In early 1993, the argument matching scheme in gnu C++ changed significantly. The original code was completely replaced with a new method that will, hopefully, be easier to understand and make fixing specific cases much easier.
The `-fansi-overloading' option is used to enable the new code; at some point in the future, it will become the default behavior of the compiler.
The file `cp-call.c' contains all of the new work, in the functions rank_for_overload , compute_harshness , compute_conversion_costs , and ideal_candidate .
Instead of using obscure numerical values, the quality of an argument match is now represented by clear, individual codes. The new data structure struct harshness (it used to be an unsigned number) contains:
arguments;
decides which function should be called (one is ``closer'' than another);
The `code' field is a number with a given bit set for each type of code, OR'd together. The new codes are:
EVIL_CODE The argument was not a permissible match.
CONST_CODE
Currently, this is only used by compute_conversion_costs , to distinguish when a non-const member function is called from a const member function.
ELLIPSIS_CODE A match against an ellipsis `...' is considered worse than all others.
USER_CODE Used for a match involving a user-defined conversion.

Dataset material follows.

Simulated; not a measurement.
{"formula": "Tl3TbTm2Se6", "space_group": "C2/m", "property": "electric field gradients and quadrupole couplings", "method": {"name": "r²SCAN+rVV10", "program": "our DFT code", "known_error": "In our tests on 74 crystals, 83 quadrupole couplings of various elements lay typically 10% from the measured ones, and within 25% four times in five, though small ones can be far off."}, "notes": ["The gradients are for atoms at rest. Vzz is the tensor's principal value of largest size. A site's number counts its element's sites in the structure's order.", "Spin–orbit coupling is left out, which can move the gradients at and beside Tl. In our tests it moved some heavy elements' by next to nothing, and Bi's in Bi₂Se₃ by over half.", "We haven't compared a gradient at Tl1 and Tl2 with measurement, so the known error doesn't cover it.", "The remaining notes are on the crystal's structure and ground state.", "Tb and Tm are calculated as trivalent, with their 4f electrons held in the core, so those moments and levels are left out. Their PAW files are pslibrary's, regenerated with an added f projector that was set by agreement with VASP.", "Tm's empty 4f level may really lie below the conduction band, and narrow the gap.", "The gap in r²SCAN+rVV10 is typically 20 to 30% too narrow, by our tests.", "With spin–orbit coupling a gap in r²SCAN+rVV10 is usually too narrow, so it needn't be nearer the real one than the gap without.", "The ground state's values with spin–orbit coupling are our DFT code's without it, plus the changes that VASP finds in r²SCAN, since our DFT code can't add it with our PAW files that hold 4f electrons in the core."], "caution": "The crystal's structure or ground state is in some doubt; see the notes after the results.", "values": {"sites": {"Tl1": {"Vzz_1e21_V_per_m2": -6.78, "asymmetry": 0.13}, "Tl2": {"Vzz_1e21_V_per_m2": -6.63, "asymmetry": 0.1}, "Tb": {"Vzz_1e21_V_per_m2": null}, "Tm": {"Vzz_1e21_V_per_m2": null}, "Se1": {"Vzz_1e21_V_per_m2": 2.56, "asymmetry": 0.18, "Vzz_axis": "at 55° to its shortest bond (to Tm)"}, "Se2": {"Vzz_1e21_V_per_m2": 2.72, "asymmetry": 0.12, "Vzz_axis": "at 55° to its shortest bond (to Tm)"}}}, "structure": {"cell": {"a": 7.099, "b": 12.296, "c": 8.054, "beta": 107.09}, "sites": [["Tl", "2a", 0, 0, 0], ["Tl", "4g", 0, 0.3347, 0], ["Tb", "2d", 0, 0.5, 0.5], ["Tm", "4h", 0, 0.1668, 0.5], ["Se", "4i", 0.2298, 0, 0.7032], ["Se", "8j", 0.2373, 0.331, 0.7045]], "relaxed_in": "r²SCAN+rVV10", "starting_structure": "a calculated one from the Alexandria database"}, "ground_state": {"method": "r²SCAN+rVV10", "program": "our DFT code", "energy_above_hull_meV_per_atom": 0, "magnetic_order_without_4f_moments": "none"}, "notes_on_the_results": {"notes": ["In 10²¹ V/m², Vzz comes out as +2.18 (asymmetry 0.29) at Tb and +1.07 (asymmetry 0.20) at Tm. That isn't given as a value, since the 4f electrons are frozen as a round shell, which leaves out their own gradient.", "By Löwdin's projections, Se1's p orbital along the axis of Vzz holds 1.53 electrons, and the two across it 1.58 each on average; Se2's p orbital along the axis of Vzz holds 1.53 electrons, and the two across it 1.58 each on average. These counts move charge from anions to cations, so they compare only between sites with like neighbours, and to about 0.03 electron. In our tests an imbalance of under 0.2 electron followed the gradient poorly.", "The remaining notes are on the crystal's structure and ground state.", "The ground state's band edges weren't searched for again with spin–orbit coupling, so its gap with that may be too wide."]}, "run_times": {"this_property": ["Our DFT code, r²SCAN+rVV10 single point with electric field gradients (12 atoms, 108 k-points): 16 s on 16 vCPUs (Intel Xeon).", "Our DFT code, r²SCAN+rVV10 single point (12 atoms, 108 k-points): 8 s on 16 vCPUs (AMD EPYC).", "Together these used 6.4 vCPU-minutes."]}}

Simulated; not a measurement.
{"reaction": "CoCp(cod) → CoCp + cod", "what": "Loss of cod from (1,5-cyclooctadiene)(cyclopentadienyl)cobalt as a neutral molecule, in the gas", "ligands": {"Cp": "cyclopentadienyl", "cod": "1,5-cyclooctadiene"}, "about": "Each species is calculated as one uncharged molecule in vacuum, in its lowest form found, whatever its form in a real solid, liquid or vapour. Molecules are chosen to fill series, and some have never been made.", "series": ["Loss of cod from MCp(cod) as a neutral molecule, in the gas", "Loss of L from CoCpL as a neutral molecule, in the gas", "Loss of cod from Co(cod)Z as a neutral molecule, in the gas"], "method": {"program": "The DFT code, in Gaussian basis sets, with all electrons and scalar relativity (X2C).", "structures": "Shapes, conformers and spins were searched with the learned potential OrbMol-v2. The lowest few of each spin were then relaxed in PBE0-D3(BJ), which also gave the harmonic vibrations. That used x2c-TZVPPall on C and H, and the energies' basis on other atoms.", "energies": "Single points on those structures, each with a search for lower electronic states, in x2c-TZVPPall (quadruple zeta from K on) with added diffuse functions, and with no counterpoise correction. Open shells are unrestricted, and so is a singlet where that lowers it. Each species has the spin that is lowest in ωB97M-V, which is the main method. ωB97M(2) is a double hybrid. Its second-order term can fail badly for a partly filled d shell, above all in the first row.", "CCSD(T)": "On restricted Hartree–Fock orbitals, in x2c-TZVPPall, plus MP2's change on going to x2c-QZVPPall with added diffuse functions. Hf to Hg instead have cc-pwCVTZ-PP and cc-pwCVQZ-PP, with core potentials. The valence is correlated, with any shells just under it, and the rest is frozen. It isn't extrapolated to a complete basis.", "thermal_terms": "An ideal gas at 1 bar, of rigid rotors with PBE0-D3(BJ)'s unscaled harmonic vibrations. The entropy of modes under about 100 cm⁻¹ is damped by Grimme's formula. Only one conformer counts, so entropies and free energies of floppy molecules are rough. All the methods share these terms, and the spin–orbit shift.", "charges_and_bond_orders": "Intrinsic charges and spin populations come from the DFT code's own form of intrinsic atomic orbitals, and bond orders are Wiberg–Mayer indices in similar orbitals.", "spin_orbit_coupling": "Only degenerate radicals' first-order lowering is counted, from their PBE0 orbitals, or for a free atom from the DFT code's built-in PBE atom."}, "check_against_measurements": "This reaction counts as unchecked, as the check had too few cases like it. On 25 measured binding enthalpies of neutral ligands (mostly CO on transition metals, and amines and ethers on group 13), ωB97M-V is off by a mean of 13 kJ/mol (12%), and misses the marks that were set beforehand.", "check_of_the_search": "Of 139 random reactions that were searched again, with 2.5 times the effort and other random starts, 0 of 263 species and 2 of 32 saddles came out over 4 kJ/mol lower. The largest fall in a barrier was 41 kJ/mol (13%). The reaction enthalpies moved by a mean of 0.1 kJ/mol (0.04%). That leaves out 1 whose repeat hadn't ended.", "doubts": ["Some of these results are doubtful; see the notes after them."], "products_less_reactants": {"enthalpy_at_298_K_kJ_per_mol": {"ωB97M-V": 228.4, "PBE0-D3(BJ)": 241.3, "r²SCAN-D4": 326.7, "ωB97M(2)": 438.5, "CCSD(T)": 340.7}, "agreement": "The 5 values agree on its sign. They span 210 kJ/mol, or 92% of ωB97M-V's.", "its_parts_kJ_per_mol": {"ωB97M-V electronic energy": 240.2, "spin–orbit shift": 0.0, "PBE0-D3(BJ) zero-point energy": -15.9, "heating to 298 K": 4.1}, "PBE0-D3(BJ)_entropy_at_298_K_J_per_mol_K": 205, "ωB97M-V_Gibbs_energy_at_1_bar_kJ_per_mol": {"298 K": 167, "500 K": 125, "700 K": 84}, "D3(BJ)_dispersion's_part_of_PBE0's_value_kJ_per_mol": 28.6}, "the_broken_bond_in_PBE0-D3(BJ)": {"ligand": "cod", "binds": "by 4 of its 4 possible donor atoms", "distances_Å": {"Co–C": [1.994, 1.996, 2.004, 2.004]}, "sum_of_those_bonds'_orders": 1.91, "ligand's_intrinsic_charge_e": -0.41, "ligand's_Bader_charge_e": -0.32, "electronic_energy_to_part_the_unrelaxed_fragments_kJ_per_mol": 380, "their_relaxation_afterwards_kJ_per_mol": {"the rest": -4, "the ligand": -122}}, "ceilings_on_the_rate": {"method": "A rough ceiling, as no path was searched: the equilibrium constant, times the rate at which the two products would rejoin if every collision of hard spheres 5 Å across did so, and at most kT/h. A barrier to rejoining, a change of spin or the need to line up makes the real rate lower, perhaps by powers of ten. It's the forward rate alone, in the high-pressure limit, so a small molecule at a reactor's pressure can be far slower, and a surface far faster. The rates aren't checked against measurements, and an error of 10 kJ/mol changes one 8-fold at 300 °C. The methods share their entropies, whose error can be tenfold too, and isn't in the spread.", "200 °C": {"log10_of_the_rate_per_s": {"ωB97M-V": -4.7, "PBE0-D3(BJ)": -6.2, "r²SCAN-D4": -15.6, "ωB97M(2)": -27.9, "CCSD(T)": -17.1}, "spread_across_methods_in_powers_of_ten": 23.2, "in_ωB97M-V": {"set_by": "the products' parting", "ΔH_kJ_per_mol": 228, "log10_of_the_prefactor_of_exp(−ΔH/RT)_per_s": 20.4}}, "300 °C": {"log10_of_the_rate_per_s": {"ωB97M-V": -0.4, "PBE0-D3(BJ)": -1.5, "r²SCAN-D4": -9.3, "ωB97M(2)": -19.5, "CCSD(T)": -10.6}, "spread_across_methods_in_powers_of_ten": 19.1, "in_ωB97M-V": {"set_by": "the products' parting", "ΔH_kJ_per_mol": 227, "log10_of_the_prefactor_of_exp(−ΔH/RT)_per_s": 20.3}}, "400 °C": {"log10_of_the_rate_per_s": {"ωB97M-V": 2.7, "PBE0-D3(BJ)": 1.7, "r²SCAN-D4": -4.9, "ωB97M(2)": -13.6, "CCSD(T)": -6.0}, "spread_across_methods_in_powers_of_ten": 16.3, "in_ωB97M-V": {"set_by": "the products' parting", "ΔH_kJ_per_mol": 226, "log10_of_the_prefactor_of_exp(−ΔH/RT)_per_s": 20.3}}}, "species": [{"species": "CoCp(cod)", "name": "(1,5-cyclooctadiene)(cyclopentadienyl)cobalt", "formula": "C13H17Co", "spin": "singlet", "spins_tried": ["singlet", "triplet"], "starts_relaxed": {"by the learned potential": 98, "by DFT, until clearly higher": 3}, "in_PBE0-D3(BJ)": {"bonds_to_the_centre": [{"ligand": "Cp", "count": 1, "binds": "by 5 of its 5 possible donor atoms", "distances_Å": {"Co–C": [2.056, 2.069, 2.088, 2.093, 2.1]}, "sum_of_those_bonds'_orders": 1.14, "ligand's_intrinsic_charge_e": -0.43}, {"ligand": "cod", "count": 1, "binds": "by 4 of its 4 possible donor atoms", "distances_Å": {"Co–C": [1.994, 1.996, 2.004, 2.004]}, "sum_of_those_bonds'_orders": 1.91, "ligand's_intrinsic_charge_e": -0.41}], "angles_degrees": {"Cp–Co–cod": [179]}, "centre's_charge_e": {"intrinsic": 0.84, "Bader": 0.64}, "dipole_moment_D": 0.09, "highest_filled_level_eV": -5.48, "orbital_gap_eV": 5.13, "zero_point_energy_kJ_per_mol": 704.6, "entropy_at_298_K_J_per_mol_K": 450, "strongest_harmonic_infrared_bands_[cm⁻¹,km/mol]": [[826, 56], [3005, 136], [3061, 104], [3096, 60], [3158, 65]], "atoms_Å": "Co 0.000 0.000 0.000; C 0.518 -1.325 1.502; C -0.867 -1.044 1.587; C -1.440 -1.424 0.351; C -0.424 -1.995 -0.471; C 0.786 -1.932 0.242; H 1.252 -1.120 2.265; H -1.380 -0.594 2.421; H -2.475 -1.300 0.070; H -0.557 -2.374 -1.471; H 1.753 -2.252 -0.113; C 0.379 1.255 -2.603; C 1.592 1.724 -1.803; C 1.677 0.985 -0.485; C 1.136 1.479 0.713; C 0.367 2.766 0.850; C -0.737 2.862 -0.200; C -1.217 1.480 -0.586; C -0.719 0.773 -1.692; H 0.016 2.039 -3.281; H 0.673 0.416 -3.238; H 2.506 1.557 -2.377; H 1.547 2.800 -1.620; H 2.510 0.296 -0.392; H 1.609 1.147 1.632; H 1.039 3.634 0.809; H -0.085 2.778 1.844; H -1.574 3.447 0.186; H -0.386 3.391 -1.089; H -2.223 1.232 -0.262; H -1.388 0.046 -2.144"}}, {"species": "CoCp", "name": "(cyclopentadienyl)cobalt", "formula": "C5H5Co", "spin": "triplet", "⟨S²⟩_in_ωB97M-V": 2.016, "spins_tried": ["singlet", "triplet", "quintet"], "electronic_energies_of_other_low_spins_over_this_one_kJ_per_mol": {"quintet": {"ωB97M-V": 29.0, "PBE0-D3(BJ)": 12.0, "r²SCAN-D4": 13.9, "ωB97M(2)": 54.7}, "broken-symmetry singlet (a mixture of spins, with ⟨S²⟩ = 1.00 in ωB97M-V)": {"ωB97M-V": 55.7, "PBE0-D3(BJ)": 52.6, "r²SCAN-D4": 45.9, "ωB97M(2)": 42.3}}, "starts_relaxed": {"by the learned potential": 58, "by DFT, until clearly higher": 3}, "in_PBE0-D3(BJ)": {"bonds_to_the_centre": [{"ligand": "Cp", "count": 1, "binds": "by 5 of its 5 possible donor atoms", "distances_Å": {"Co–C": [2.081, 2.082, 2.082, 2.082, 2.082]}, "sum_of_those_bonds'_orders": 1.25, "ligand's_intrinsic_charge_e": -0.81}], "centre's_charge_e": {"intrinsic": 0.81, "Bader": 0.59}, "centre's_intrinsic_spin_population": 1.82, "dipole_moment_D": 2.8, "highest_filled_level_eV": -5.22, "orbital_gap_eV": 3.07, "zero_point_energy_kJ_per_mol": 214.0, "entropy_at_298_K_J_per_mol_K": 305, "strongest_harmonic_infrared_bands_[cm⁻¹,km/mol]": [[778, 19], [800, 128], [1012, 63], [1440, 6], [3249, 10]], "atoms_Å": "Co 0.000 0.000 0.000; C -0.441 -0.116 -2.031; C 0.966 0.022 -1.844; C 1.200 1.249 -1.155; C -0.062 1.869 -0.917; C -1.076 1.025 -1.458; H -0.935 -0.924 -2.549; H 1.723 -0.663 -2.194; H 2.166 1.655 -0.894; H -0.219 2.826 -0.444; H -2.135 1.233 -1.467"}}, {"species": "cod", "name": "1,5-cyclooctadiene", "formula": "C8H12", "smiles": "C1=C\\CC/C=C\\CC/1", "spin": "singlet"}], "notes_on_the_results": {"doubts": ["ωB97M-V's reaction energy is 112 kJ/mol below CCSD(T)'s 353 (both electronic), so the main value is unsure.", "The reaction energy by ωB97M(2) lies 112 kJ/mol outside the range of ωB97M-V, PBE0-D3(BJ) and r²SCAN-D4. Either side may be wrong, as where one determinant describes a species badly.", "The DFT code warned of CoCp in CCSD(T) (reference not lowest), so that method's value is less sure."]}, "run_times": ["search over shapes, conformers and spins, with the learned potential OrbMol-v2, 3 runs (11 to 31 atoms): 30 to 586 s each on 4 vCPUs (AMD EPYC).", "PBE0-D3(BJ) relaxations and vibrations, in the DFT code (31 atoms): 582 s on 16 vCPUs (AMD EPYC).", "single points in four functionals, with PBE0's charges and bond orders, in the DFT code (31 atoms): 618 s on 16 vCPUs (AMD EPYC).", "PBE0-D3(BJ) relaxations and vibrations, in the DFT code (11 atoms): 832 s on 4 vCPUs (AMD EPYC).", "single points in four functionals, with PBE0's charges and bond orders, in the DFT code, 3 runs (11 atoms): 338 to 515 s each on 4 vCPUs (AMD EPYC).", "PBE0-D3(BJ) relaxations and vibrations, in the DFT code (20 atoms): 44 s on 8 vCPUs (AMD EPYC).", "single points in four functionals, with PBE0's charges and bond orders, in the DFT code (20 atoms): 51 s on 8 vCPUs (AMD EPYC).", "CCSD(T) in a triple-zeta basis, and MP2 in a quadruple-zeta one, in the DFT code (31 atoms): 119 s on one H200.", "CCSD(T) in a triple-zeta basis, and MP2 in a quadruple-zeta one, in the DFT code, 2 runs (11 to 20 atoms): 336 to 901 s each on 16 vCPUs (AMD EPYC).", "PBE0-D3(BJ) single points of the two unrelaxed fragments, in the DFT code (11 atoms): 20 s on 8 vCPUs (AMD EPYC)."]}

STD_CODE A match involving a standard conversion.
PROMO_CODE
A match involving an integral promotion. For these, the int_penalty field is used to handle the ARM's rule (XXX cite) that a smaller unsigned type should promote to a int , not to an unsigned int .
QUAL_CODE
Used to mark use of qualifiers like const and volatile .
TRIVIAL_CODE
Used for trivial conversions. The `int_penalty' field is used by convert_harshness to communicate further penalty information back to build_overload_call_real when deciding which function should be call.
The functions convert_to_aggr and build_method_call use compute_conversion_costs to rate each argument's suitability for a given candidate function (that's how we get the list of candidates for ideal_candidate ).